TASK OBJECTIVE »
From the entries that follow, reproduce exactly and only the lines from the line with "relative to the" to the line with "strain of +1.5%", endpoints included.

DATA SUPPLIED »

▬▬▬▬▬▬▬▬▬▬

DFT results

tetragonal Sr2Zn5Sn3 [No. 99], neutral Sn vacancy (V_Sn) (site 2 of 3), 30-atom supercell, referenced to the pure elements; r²SCAN+D3(BJ); formation energy E_f: 1.20 eV
orthorhombic TaCuGe [No. 62], neutral Ta antisite on the Cu site (Ta_Cu), 24-atom supercell, referenced to the pure elements; r²SCAN; formation energy E_f: 1.01 eV
monoclinic Mg2Cd2ZnTe5 [No. 8], neutral Cu interstitial defect (Cu_i), 40-atom supercell, referenced to the pure elements; HSE06 (remark: doubtful: it includes the strain energy of another functional's geometry); formation energy E_f: 1.84 eV
Cd3Hg2Se5 [Cm], neutral Se interstitial, 30-atom cell, from the pure elements; LDA; formation energy E_f: 1.52 eV
GaAl7P3As5 [Pm], neutral Al vacancy (site 6 of 7), 32-atom cell, from the pure elements; MACE-MPA-0+D3(BJ) (machine-learned potential); formation energy E_f: 3.70 eV
monoclinic Ni2VPO7 [No. 8], neutral Ni vacancy (Vac_Ni), 33-atom supercell, referenced to the pure elements; HSE06; formation energy E_f: 5.71 eV
rhombohedral Hf2CSn [No. 166], neutral Hf vacancy (V_Hf), 28-atom supercell, referenced to the pure elements; HSE06 (remark: doubtful: it includes the strain energy of another functional's geometry); formation energy E_f: 3.22 eV
trigonal Sr2Ag2PBi [No. 156], neutral Ag antisite on the Bi site (Ag_Bi), 24-atom supercell, referenced to the pure elements; r²SCAN; formation energy E_f: 1.76 eV
trigonal CaYCu2Ge2 [No. 164], neutral Y antisite on the Cu site (Y_Cu), 24-atom supercell, referenced to the pure elements; vdW-DF-C09 (remark: doubtful: it includes the strain energy of another functional's geometry); formation energy E_f: 0.62 eV
tetragonal BeInAlSe4 [No. 82], neutral Al antisite on the Be site (Al_Be), 56-atom supercell, referenced to the pure elements; r²SCAN+SOC (remark: doubtful: it includes the strain energy of another functional's geometry); formation energy E_f: 0.68 eV
hexagonal RuNi2Cu [No. 187], neutral Ni vacancy (V_Ni), 36-atom supercell, referenced to the pure elements; PET-OMat-S (machine-learned potential); formation energy E_f: 1.55 eV
ScPt2Zn3 [P6/mmm], neutral Sc vacancy, 36-atom cell, from the pure elements; SCAN+rVV10 (remark: doubtful: it includes the strain energy of another functional's geometry); formation energy E_f: 4.63 eV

Calculated properties

When Ta2MoCN2 in Pm is calculated with DFT (PBE), the density of states within about 0.4 eV of the Fermi level is 0.141 states/eV per atom.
{"formula": "In2Al4PAs5", "sg": "P3m1", "case": "+5.4% shear strain between [1-100] and [11-20]", "xc": "WC", "near-Fermi-level density of states (DOS, window half-width ≈ 0.4 eV) [states/eV per atom]": 0.307}
{"formula": "orthorhombic ZrTa7Si8", "sg": "Pmmm", "xc": "DFT-PBE", "near-Fermi-level density of states (DOS, window half-width ≈ 0.4 eV) [states/eV per atom]": 0.428}
{"formula": "orthorhombic HfZr2VN4", "sg": "Pmm2", "case": "moments aligned ferromagnetically", "xc": "DFT-r2SCAN", "near-Fermi-level density of states (DOS, window half-width ≈ 0.4 eV) [states/eV per atom]": 0.328, "spin polarization near the Fermi level [%]": 13.91, "maximum local spin moment [Bohr magnetons]": 2.075}
{"formula": "monoclinic TiRuNi2Si8", "sg": "P2/m", "case": "under 4 GPa", "xc": "AM05", "near-Fermi-level density of states (DOS, window half-width ≈ 0.4 eV) [states/eV per atom]": 0.309}
{"formula": "orthorhombic HfV3Si8", "sg": "Amm2", "case": "uniaxially strained by +1.5% along [001]", "xc": "DFT-PBEsol", "near-Fermi-level density of states (DOS, window half-width ≈ 0.4 eV) [states/eV per atom]": 0.541, "strain energy [meV per atom]": 0.917, "σ (uniaxial, tension positive) [GPa]": 1.411}
{"formula": "orthorhombic Nb6AsP5", "sg": "Imm2", "case": "uniaxially strained by +2.4% along [010]", "xc": "DFT-PBE", "near-Fermi-level density of states (DOS, window half-width ≈ 0.4 eV) [states/eV per atom]": 0.278}
{"formula": "trigonal Ti3Ta3Ru4Cu2", "sg": "P-3m1", "case": "(0001)-plane biaxial strain: +1.2%", "xc": "DFT-r2SCAN", "remark": "doubtful: the average over energy may be far from the value at the Fermi level itself, and can even change the other way", "near-Fermi-level density of states (DOS, window half-width ≈ 0.4 eV) [states/eV per atom]": 0.526}
{"formula": "trigonal CoNi7Si4", "sg": "P-3m1", "case": "under 5 GPa", "xc": "DFT-PBEsol", "near-Fermi-level density of states (DOS, window half-width ≈ 0.4 eV) [states/eV per atom]": 0.560}
{"formula": "TiMo3Se3Te5", "sg": "P3m1", "xc": "DFT (LDA)", "near-Fermi-level density of states (DOS, window half-width ≈ 0.4 eV) [states/eV per atom]": 0.296}
{"formula": "NiRh2O4", "sg": "Fd-3m", "xc": "TPSS", "remark": "not the ground state", "near-Fermi-level density of states (DOS, window half-width ≈ 0.4 eV) [states/eV per atom]": 0.615, "maximum local spin moment [Bohr magnetons]": 1.365}
{"formula": "TiRuO4", "sg": "P21/c", "case": "+3.38% shear strain between [001] and [010]", "xc": "DFT-PBEsol", "near-Fermi-level density of states (DOS, window half-width ≈ 0.4 eV) [states/eV per atom]": 0.650, "spin polarization near the Fermi level [%]": -12.89, "maximum local spin moment [Bohr magnetons]": 0.391, "strain energy [meV per atom]": 4.264, "shearing stress (τ) [GPa]": 4.243}
{"formula": "CaCl2-type VO2", "sg": "Pnnm", "xc": "DFT-PBEsol", "near-Fermi-level density of states (DOS, window half-width ≈ 0.4 eV) [states/eV per atom]": 0.550, "spin polarization near the Fermi level [%]": 68.71, "maximum local spin moment [Bohr magnetons]": 1.016, "energy relative to the C2/m phase [meV per atom]": 0.91}
{"formula": "HfTi2TaN4", "sg": "P3m1", "case": "+5.4% shear strain between [0001] and [1-100]", "xc": "DFT-PBE", "near-Fermi-level density of states (DOS, window half-width ≈ 0.4 eV) [states/eV per atom]": 0.374, "strain energy [meV per atom]": 9.711, "shearing stress (τ) [GPa]": 5.454}
{"formula": "monoclinic TiZr2TaSe8", "sg": "C2/m", "case": "under biaxial strain of +1.5% in the (100) plane, other dimensions fixed", "xc": "GFN1-xTB (tight binding)", "remark": "doubtful: it relaxed to a cell whose proportions differ from the given one's by over 8%", "near-Fermi-level density of states (DOS, window half-width ≈ 0.4 eV) [states/eV per atom]": 0.758, "strain energy [meV per atom]": 3.561, "⟨σ∥⟩ (tension positive) [GPa]": 1.652}
{"formula": "monoclinic Pb3C2Ge", "sg": "P2_1", "xc": "PBE+D3", "near-Fermi-level density of states (DOS, window half-width ≈ 0.4 eV) [states/eV per atom]": 0.214}
{"formula": "Ti6AlSiC4", "sg": "P-6m2", "xc": "optB88-vdW", "near-Fermi-level density of states (DOS, window half-width ≈ 0.4 eV) [states/eV per atom]": 0.322}
{"formula": "Ni8GeSi7", "sg": "Cm", "case": "-1.6% biaxial strain in the (001) plane", "xc": "DFT-r2SCAN", "near-Fermi-level density of states (DOS, window half-width ≈ 0.4 eV) [states/eV per atom]": 0.261, "⟨σ∥⟩ (tension positive) [GPa]": -4.674}
{"formula": "monoclinic CdCo2O3", "sg": "C2/m", "case": "under biaxial strain of +2% in the (001) plane, other dimensions fixed", "xc": "DFT-PBE", "near-Fermi-level density of states (DOS, window half-width ≈ 0.4 eV) [states/eV per atom]": 0.632, "maximum local spin moment [Bohr magnetons]": 2.378, "strain energy [meV per atom]": 8.694, "⟨σ∥⟩ (tension positive) [GPa]": 6.964}
{"formula": "orthorhombic lanthanum vanadite", "sg": "Pnma", "case": "under biaxial strain of +1% in the (001) plane, other dimensions fixed", "xc": "DFT-PBE", "near-Fermi-level density of states (DOS, window half-width ≈ 0.4 eV) [states/eV per atom]": 0.499, "spin polarization near the Fermi level [%]": 97.99, "maximum local spin moment [Bohr magnetons]": 1.770, "strain energy [meV per atom]": 2.358, "⟨σ∥⟩ (tension positive) [GPa]": 3.441, "experiment": "unstrained LaVO3 (Pnma): ordered moment = 1.3 μB (for V, roughly, by neutron scattering)"}
{"formula": "NbRu3O8", "sg": "R-3", "case": "-3.6% uniaxial strain along [1-100]", "xc": "DFT-PBEsol", "near-Fermi-level density of states (DOS, window half-width ≈ 0.4 eV) [states/eV per atom]": 0.655}
{"formula": "hexagonal W2MoReS8", "sg": "P-6m2", "case": "+1.5% shear deformation between [1-100] and [0001]", "xc": "vdW-DF-C09", "near-Fermi-level density of states (DOS, window half-width ≈ 0.4 eV) [states/eV per atom]": 0.252}
{"formula": "monoclinic ordered NbWS0.5Se3.5", "sg": "Pm", "case": "(001)-plane biaxial strain: +2%", "xc": "r2SCAN+rVV10", "near-Fermi-level density of states (DOS, window half-width ≈ 0.4 eV) [states/eV per atom]": 0.411}
{"formula": "MnFePtNi9", "sg": "Amm2", "xc": "DFT (LDA)", "near-Fermi-level density of states (DOS, window half-width ≈ 0.4 eV) [states/eV per atom]": 1.222, "spin polarization near the Fermi level [%]": -27.87, "maximum local spin moment [Bohr magnetons]": 2.935}
{"formula": "monoclinic Cd5HgTe6", "sg": "C2/m", "xc": "DFT-PBE", "near-Fermi-level density of states (DOS, window half-width ≈ 0.4 eV) [states/eV per atom]": 0.213}
{"formula": "Ti3MoS8", "sg": "P-6m2", "case": "+2.4% uniaxial strain along [11-20]", "xc": "DFT-PBE", "remark": "doubtful", "near-Fermi-level density of states (DOS, window half-width ≈ 0.4 eV) [states/eV per atom]": 0.273}
{"formula": "MnFe7B4", "sg": "Cmm2", "xc": "DFT-r2SCAN", "near-Fermi-level density of states (DOS, window half-width ≈ 0.4 eV) [states/eV per atom]": 0.551, "spin polarization near the Fermi level [%]": -20.77, "maximum local spin moment [Bohr magnetons]": 2.403}
{"formula": "trigonal WSiC2", "sg": "P3m1", "case": "(0001)-plane biaxial strain: +1.5%", "xc": "DFT-PBEsol", "near-Fermi-level density of states (DOS, window half-width ≈ 0.4 eV) [states/eV per atom]": 0.339, "strain energy [meV per atom]": 6.959, "⟨σ∥⟩ (tension positive) [GPa]": 6.228}
{"formula": "orthorhombic CdCoO2", "sg": "Cmmm", "xc": "DFT-r2SCAN", "remark": "doubtful", "near-Fermi-level density of states (DOS, window half-width ≈ 0.4 eV) [states/eV per atom]": 0.624}
{"formula": "TlHg3O2", "sg": "Pmma", "xc": "PBE+D3(BJ)", "near-Fermi-level density of states (DOS, window half-width ≈ 0.4 eV) [states/eV per atom]": 0.233}
{"formula": "cubic VZr", "sg": "Pm-3m", "xc": "PBE+rVV10L", "near-Fermi-level density of states (DOS, window half-width ≈ 0.4 eV) [states/eV per atom]": 1.149, "maximum local spin moment [Bohr magnetons]": 1.941}
{"formula": "trigonal ordered Mo2Se0.75Te0.25", "sg": "P3m1", "xc": "DFT-r2SCAN", "near-Fermi-level density of states (DOS, window half-width ≈ 0.4 eV) [states/eV per atom]": 0.697}
{"formula": "monoclinic ordered Zr0.5Ti0.5V2Si6", "sg": "P2", "xc": "DFT-PBEsol", "near-Fermi-level density of states (DOS, window half-width ≈ 0.4 eV) [states/eV per atom]": 0.364}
| Formula | Method | Remark | ΦBn [eV] | ΦBp [eV] |
|---|---|---|---|---|
| P3̄m1 Ba₅Ta₄O₁₅ (0001) contacted by I4/mmm ZrH₂ (101) | r²SCAN+rVV10 with HSE06 band edges | this method failed a lab check: a barrier's change between two metals on one substrate | 0.935 | 3.41 |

Formula  Symmetry  Case  Functional  Net spin moment of the cell [μB]  Largest spin moment on one atom [μB]
ordered Sn0.5Si0.5O2  Cmmm, #65  N substituting for O (N_O) (4-fold site), 25% N-doped  AM05  1  0.660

▬▬▬▬▬▬▬▬▬▬

ANSWER TO THE PROBLEM »
{"formula": "CaCl2-type VO2", "sg": "Pnnm", "xc": "DFT-PBEsol", "near-Fermi-level density of states (DOS, window half-width ≈ 0.4 eV) [states/eV per atom]": 0.550, "spin polarization near the Fermi level [%]": 68.71, "maximum local spin moment [Bohr magnetons]": 1.016, "energy relative to the C2/m phase [meV per atom]": 0.91}
{"formula": "HfTi2TaN4", "sg": "P3m1", "case": "+5.4% shear strain between [0001] and [1-100]", "xc": "DFT-PBE", "near-Fermi-level density of states (DOS, window half-width ≈ 0.4 eV) [states/eV per atom]": 0.374, "strain energy [meV per atom]": 9.711, "shearing stress (τ) [GPa]": 5.454}
{"formula": "monoclinic TiZr2TaSe8", "sg": "C2/m", "case": "under biaxial strain of +1.5% in the (100) plane, other dimensions fixed", "xc": "GFN1-xTB (tight binding)", "remark": "doubtful: it relaxed to a cell whose proportions differ from the given one's by over 8%", "near-Fermi-level density of states (DOS, window half-width ≈ 0.4 eV) [states/eV per atom]": 0.758, "strain energy [meV per atom]": 3.561, "⟨σ∥⟩ (tension positive) [GPa]": 1.652}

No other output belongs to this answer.